Cartwright and Harary (1956), extended Heider’s idea of balance to the theory of social and group structure and defined it as “structural balance”. Consider a finite set of actors N = {1,2,…,n}. Actors cannot have ties with themselves and if i has a relation with j, then j also has a relation with i (ties are undirected). The set of all possible relations between the actors is then the set \({X}^{n}\) of all two-element subsets ij of N. A signed graph (hereafter just “graph”) G = (N,X,F) combines a set of actors N with a set of relations X \(\in\) \({X}^{n}\), a subset F \(\in\) X of which are positive, relations in its complement E = X\F being negative. Cartwright and Harary (1956) argued that within triads (individuals or groups), balance can be achieved if two of the three relations are negative or if all relations among the three actors are positive. In terms of signs, triads +—- and +  +  + are balanced, while triads—-—and +  +—are imbalanced (See Fig. 1). This logic is reflected in aphorisms about how parties may swear allegiance or declare war based on feuds or loyalties with third parties: “The friend of a friend is a friend, the friend of an enemy is a friend, the enemy of a friend is an enemy, and the enemy of an enemy is a friend” (Van De Rijt 2011).

Fig. 1
figure 1

Structures a and b are balanced, while c and c are not balanced. Cartwright and Harary (1956)
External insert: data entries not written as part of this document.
First-principles data

r2SCAN predicts that LaCuGe$_{3}$ (Cmmm, orthorhombic) has an enthalpy of formation of -0.48 eV/atom. r2SCAN gives the calcium zinc iridium oxide Ca2ZnIrO6 (C2/m, no. 12) an E_above_hull of 14 meV per atom, a cohesive energy per atom of 4.97 eV/atom, a calculated density of 6.19 g/cm3 and a formation energy with SOC of -1.998 eV/atom. r2SCAN gives Ba3Ni4Ge4 (Immm) a Ni–Ge nearest-neighbor distance of 2.39 angstrom, a Ba–Ni nearest-neighbor distance of 3.22 angstrom and a Ba–Ge nearest-neighbor distance of 3.29 angstrom. r2SCAN gives FeCo6Ge3 (P21/m) an iron electric field gradient (V$_{zz}$) of 3.01 ×10²¹ V/m² and an asymmetry parameter of the electric field gradient at Fe of 0.11. r2SCAN+SOC predicts that C$_{16}$H$_{10}$O$_{6}$ (P2$_{1}$/c, monoclinic) has a valence-band spin splitting Δ$_{v}$ of 0.00 meV, a spin-splitting coefficient α$_{VB}$ of 0.00 eV Å, a conduction-band spin splitting of 0.00 meV and a coefficient α of the linear-in-k spin splitting in the conduction band of 0.00 eV Å. r2SCAN gives LaCu2GaSi (P4/nmm) a shear elastic modulus of 62.2 GPa, a Young's modulus of elasticity of 156 GPa, a Poisson coefficient of 0.25, a calculated density of 6.87 g/cm3, a bulk modulus of elasticity of 104 GPa and a universal anisotropy index A^U of 0.40. r2SCAN+rVV10 predicts that C$_{6}$H$_{12}$N$_{2}$O$_{5}$ (C2/c, monoclinic) has an electron density-of-states effective mass of 4.3 m_e, an electron effective density of states (Nc) at 300 K of 2.2e+20 cm^-3, a CB1–CB2 separation of 0.00 eV, an effective mass of a hole (m*$_{h}$) of 8.3 m_e, an effective hole mass for density of states calculations of 9.1 m_e and a hole effective density of states (Nv) at 300 K of 6.9e+20 cm^-3. r2SCAN+rVV10 shifted to the HSE06 gap predicts that CsTaCl$_{6}$ (C2/c, monoclinic) has a n(589 nm) nearly ⊥ ab of 1.99, a refractive index n along [010] at λ = 589 nm of 2.00 and an index of refraction at 589 nm along a principal axis tilted 3° from a of 2.01. r2SCAN+U shifted to the HSE06 gap gives the strontium chromium ruthenium oxide Sr2CrRuO6 (C2/m, no. 12) a computed absorption onset relative to the band gap of 0.26 eV, a direct optical absorption onset E$_{onset}$ at 10 μm⁻¹ of 2.48 eV, a 589 nm absorption coefficient due to k-conserving transitions of 0.0064 per μm and a theoretical maximum power conversion efficiency of a 0.5 μm thick solar cell from direct absorption of 15.3 %. r2SCAN+rVV10 predicts that La$_{2}$NiAs (Cmcm, orthorhombic) has a shortest Ni–Ni bond length of 2.40 angstrom, a La–Ni nearest-neighbor distance of 2.91 angstrom and a La–As nearest-neighbor distance of 2.99 angstrom. r2SCAN predicts that ScTiIr (Pnma, orthorhombic) has a real part of the dielectric constant at a wavelength of 633 nm of 3.6 and an imaginary part of the relative permittivity at 633 nm of 18. r2SCAN+rVV10 shifted to the HSE06 gap gives C$_{18}$H$_{14}$N$_{4}$O$_{2}$S (P$\bar{1}$, triclinic) a computed absorption onset relative to the band gap of 0.02 eV, a direct optical absorption onset E$_{onset}$ at 10 μm⁻¹ of 3.04 eV, a 589 nm absorption coefficient due to k-conserving transitions of 0.00 per μm and a theoretical maximum power conversion efficiency of a 0.5 μm thick solar cell from direct absorption of 15.3 %. r2SCAN predicts that La3Ru2Zn (P4/mmm) has a number of 3d electrons per zinc atom in filled states of 10 and a centre of gravity of the occupied Zn 3d states with respect to the Fermi energy of -7.48 eV. r2SCAN+U shifted to the HSE06 gap gives Fe2V3O8 (Cmc21) a refractive index in the long-wavelength limit of 2.56, an optical permittivity ε$_{opt}$ of 6.53, a refractive index at 589 nm of 2.81, a Δn(λ → ∞) of 0.552, a Δn(589 nm) of 0.825 and a direct optical absorption onset E$_{onset}$ at 1 μm⁻¹ of 1.73 eV. HSE06 gives Hg$_{2}$BrF$_{3}$ (C2/m, monoclinic) a computed bandgap energy of 2.44 eV. HSE06 gives Li$_{4}$PbMnO$_{6}$ (C2, monoclinic) a computed bandgap energy of 3.92 eV. r2SCAN predicts that SrMgPt$_{2}$Ga (I$\bar{4}$m2, tetragonal) (remark: metallic, and in good metals electrons carry most of the heat) has a Pugh's ratio B/G of 3.22, a longitudinal speed of sound of 3.72 km/s, a transverse speed of sound of 1.74 km/s, a mean sound speed of 1.96 km/s, a θ$_{D}$ of 213 K and an amorphous limit of the lattice thermal conductivity of 0.53 W/m-K. r2SCAN predicts that Li4PuO5 (I4/m) has an E_above_hull of 0.0 meV per atom, a cohesive energy per atom of 4.83 eV/atom, a calculated density of 6.01 g/cm3 and a formation energy with SOC of -2.507 eV/atom. Measurements on it find a density of 5.84 g/cm³ (tetragonal). HSE06 gives LiYBr4 (P2/m) a computed bandgap energy of 4.11 eV. r2SCAN predicts that Pa$_{2}$PuS$_{3}$ (C2/m, monoclinic) has a Pu–S nearest-neighbor distance of 2.76 angstrom and a Pa–S nearest-neighbor distance of 2.77 angstrom. r2SCAN predicts that LaCuZn (C2/m) has a reflectance at 450 nm of 54 %, a reflectance at 550 nm of 61 %, a reflectance at 633 nm of 63 % and a reflectance at 650 nm of 63 %. r2SCAN predicts that Y$_{2}$ScAu$_{2}$ (P4/mbm, tetragonal) has a ⟨q$_{Bader}$⟩(Y) of 1.66 e, a ⟨q$_{Bader}$⟩(Sc) of 0.98 e and a ⟨q$_{Bader}$⟩(Au) of -2.15 e. r2SCAN gives Ag$_{2}$GeS$_{3}$ (P2$_{1}$/c, monoclinic) a C$_{46}$ of 2.1 GPa. r2SCAN+U gives Co$_{3}$Se$_{4}$O$_{10}$Cl$_{2}$ (C2/m, monoclinic) a Se–O nearest-neighbor distance of 1.66 angstrom, a Co–O nearest-neighbor distance of 2.06 angstrom and a Co–Cl nearest-neighbor distance of 2.42 angstrom.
Within DFT-PBEsol, MgTiF6 (space group Fm-3m) (on the lattice of MgZrF6) is found to have a theoretical minimum direct band gap of 4.436 eV.
trigonal TiSi<sub>3</sub>C<sub>4</sub> (space group P3m1) (+1.6% uniaxial strain along [1-100]) was studied in M08-HX, where its theoretical minimum direct band gap equals 4.477 eV.
In the lab, GaP0.2As0.8 (alloy, F-43m) shows a band gap of 1.67 eV (polycrystal, 1e+17 carriers per cm³, 300 K, direct, electroreflectance). Ga5PAs4 (space group I-4m2) (+1.6% biaxial strain in the (001) plane, other dimensions held) was studied in DFT-HSE06, where its theoretical minimum direct band gap equals 1.220 eV, its strain energy equals 5.989 meV atom⁻¹ and its average in-plane stress (σ<sub>xx</sub> + σ<sub>yy</sub>)/2 (tensile > 0) equals 2.583 GPa.
Within DFT-HSE06, hexagonal LiBa<sub>2</sub>AgP<sub>2</sub> (space group P-6m2) is found to have a theoretical minimum direct band gap of 1.368 eV.
tetragonal Ag<sub>2</sub>BiGaS<sub>4</sub> (space group I-4) (on the lattice of Ag2BiGaSe4) was studied in DFT-HSE06, where its theoretical minimum direct band gap equals 2.619 eV.
Within DFT-HSE06, CsIrS2 (space group P6_3/mmc, #194) is found to have a theoretical minimum direct band gap of 2.388 eV.
MgSc2GeO6 (space group R3) (on the lattice of MgSc2SnO6) was studied in DFT-HSE06, where its theoretical minimum direct band gap equals 5.538 eV.
trigonal Tl<sub>2</sub>Ga<sub>2</sub>S<sub>3</sub>Te (space group P3m1) (at 0.5 GPa) was studied in HISS, where its theoretical minimum direct band gap equals 0.916 eV.
Within evGW0@r2SCAN, tetragonal MgIn<sub>2</sub>Se<sub>4</sub> (space group I-42m) is found to have a theoretical minimum direct band gap of 2.317 eV.
Within DFT-HSE06, SrSn2Se3 (space group P-3m1) is found to have a theoretical minimum direct band gap of 0.757 eV.
Within HISS, tetragonal LaOF (space group P4/nmm) (on the lattice of PrOF) is found to have a theoretical minimum direct band gap of 4.495 eV.
monoclinic Mg<sub>2</sub>ZnI<sub>6</sub> (space group C2/m) was studied in SCAN0, where its theoretical minimum direct band gap equals 4.543 eV.
Within DFT-HSE06, Na2AsPS4 (space group P1) (+2% uniaxial strain along [001], other dimensions held) is found to have a theoretical minimum direct band gap of 2.428 eV.
Within SCAN0, trigonal Cd<sub>5</sub>MgSe<sub>4</sub>Te<sub>2</sub> (space group P3m1) is found to have a theoretical minimum direct band gap of 1.867 eV.
Li2TiF6 (space group P-31m) was studied in optB86b-vdW, where its theoretical minimum direct band gap equals 4.630 eV.
Within DFT-HSE06, cubic ordered Sc<sub>0.75</sub>Al<sub>0.25</sub>N (space group Pm-3m) is found to have a theoretical minimum direct band gap of 1.451 eV.
Within AM05, RbNbSe3 (space group Cmc21) (+1% biaxial strain in the (001) plane) (remark: doubtful: the gap is so narrow that the bands may be crossed or inverted) is found to have a theoretical minimum direct band gap of 0.042 eV.
monoclinic InAlBP<sub>3</sub> (space group Cm) (+1.2% uniaxial strain along [010]) was studied in PBEsol+D3, where its theoretical minimum direct band gap equals 0.627 eV.
In experiments on unstrained Sc2S3 (Fddd), the band gap is 2.8 eV. rhombohedral Sc<sub>2</sub>S<sub>3</sub> (space group R-3c) (-0.8% biaxial strain in the (11-20) plane) was studied in DFT (LDA), where its theoretical minimum direct band gap equals 1.456 eV.
trigonal RbZnScBr<sub>6</sub> (space group P312) was studied in RS-DDH, where its theoretical minimum direct band gap equals 5.492 eV.
Within r2SCAN+SOC, trigonal CoSF (space group P3m1) is found to have a theoretical minimum direct band gap of 1.459 eV.
Within WC, tetragonal PbHg<sub>2</sub>ZnS<sub>4</sub> (space group I-42m) (on the lattice of CdHg2ZnS4) is found to have a theoretical minimum direct band gap of 1.593 eV.
MgCd4Te5 (space group I-4m2) was studied in N12-SX, where its theoretical minimum direct band gap equals 1.810 eV.
rhombohedral Co<sub>4</sub>P<sub>4</sub>SeS<sub>3</sub> (space group R3) (+1.2% biaxial strain in the (10-10) plane) was studied in GW (G0W0@r2SCAN), where its theoretical minimum direct band gap equals 1.975 eV.
monoclinic Ag<sub>2</sub>CdGeSeTe<sub>3</sub> (space group Cm) (-1% uniaxial strain along [100]) was studied in DFT-HSE06, where its theoretical minimum direct band gap equals 0.560 eV, its strain energy equals 0.429 meV atom⁻¹ and its stress along the uniaxial loading direction (positive for tension) equals -0.433 GPa.
orthorhombic MgZn<sub>2</sub>S<sub>3</sub> (space group Pmn2<sub>1</sub>) was studied in DFT-HSE06, where its theoretical minimum direct band gap equals 3.622 eV.
Within DFT-HSE06, rhombohedral CdSiCl<sub>6</sub> (space group R-3) is found to have a theoretical minimum direct band gap of 3.775 eV and a hole effective mass (harmonic mean over directions) of 1.629 m_e.
Measurements on Zn2SiO4 (willemite, R-3) at ambient pressure find a band gap of 5.4 eV. Zn<sub>2</sub>SiO<sub>4</sub>-II (at 9 GPa) was studied in DFT-HSE06, where its theoretical minimum direct band gap equals 5.036 eV.
monoclinic LaLuY<sub>2</sub>O<sub>6</sub> (space group Pm) (-0.5% uniaxial strain along [100]) was studied in DFT-HSE06, where its theoretical minimum direct band gap equals 5.521 eV.
Within WC, GaAl3P3Sb (space group Pmm2) is found to have a theoretical minimum direct band gap of 0.803 eV.
rhombohedral B<sub>4</sub>N<sub>2</sub>PAs (space group R3m) (-1.5% uniaxial strain along [0001], other dimensions held) was studied in DFT-r2SCAN, where its theoretical minimum direct band gap equals 0.948 eV.
Within HSE06+D3, rhombohedral LaHBrI (space group R3m) (at 1.5 GPa) is found to have a theoretical minimum direct band gap of 4.385 eV.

Cycles (triangular relationships in this case) containing an odd number of negative edges are defined as unbalanced, and cycles containing 0 or an even number of negative edges will be balanced. This would imply that the signed network is totally balanced, or structurally balanced. Many signed networks, however, can have the majority of balanced cycles without reaching total balance. Instead of simply stating whether a network is balanced or unbalanced, I will show that some networks can reach ‘partial balance’, which will be defined as a state where the amount of balanced cycles is greater than unbalanced ones. Cartwright and Harary (1956) measure this with the degree of balance, which is simply the fraction of balanced cycles:

$$D\left(G\right)=\frac{\sum\limits_{k=3}^{n}{O}_{k}^{+}}{\sum\limits_{k=3}^{n}{O}_{k}}.$$

where \({\sum }_{k=3}^{n}{O}_{k}^{+}\) is the sum of balanced cycles (closed walks), and \({\sum }_{k=3}^{n}{O}_{k}\) represents the total number of cycles. I assume that a walk of length k in G denotes a sequence of nodes V0, V1,…, Vk-1, Vk such that for each i = 1, 2,…, k there is an edge from Vi-1 to Vi. If V0 = Vk, the sequence is a closed walk of length k. A cycle of length k will happen when all the nodes in a closed walk are distinct except the endpoints (Aref and Wilson 2019). Having established the basic assumptions of structural balance theory, I will introduce the dataset and the model specifications I used to test the effects of the government strategy on the network of conflicts and alliances between criminal organizations.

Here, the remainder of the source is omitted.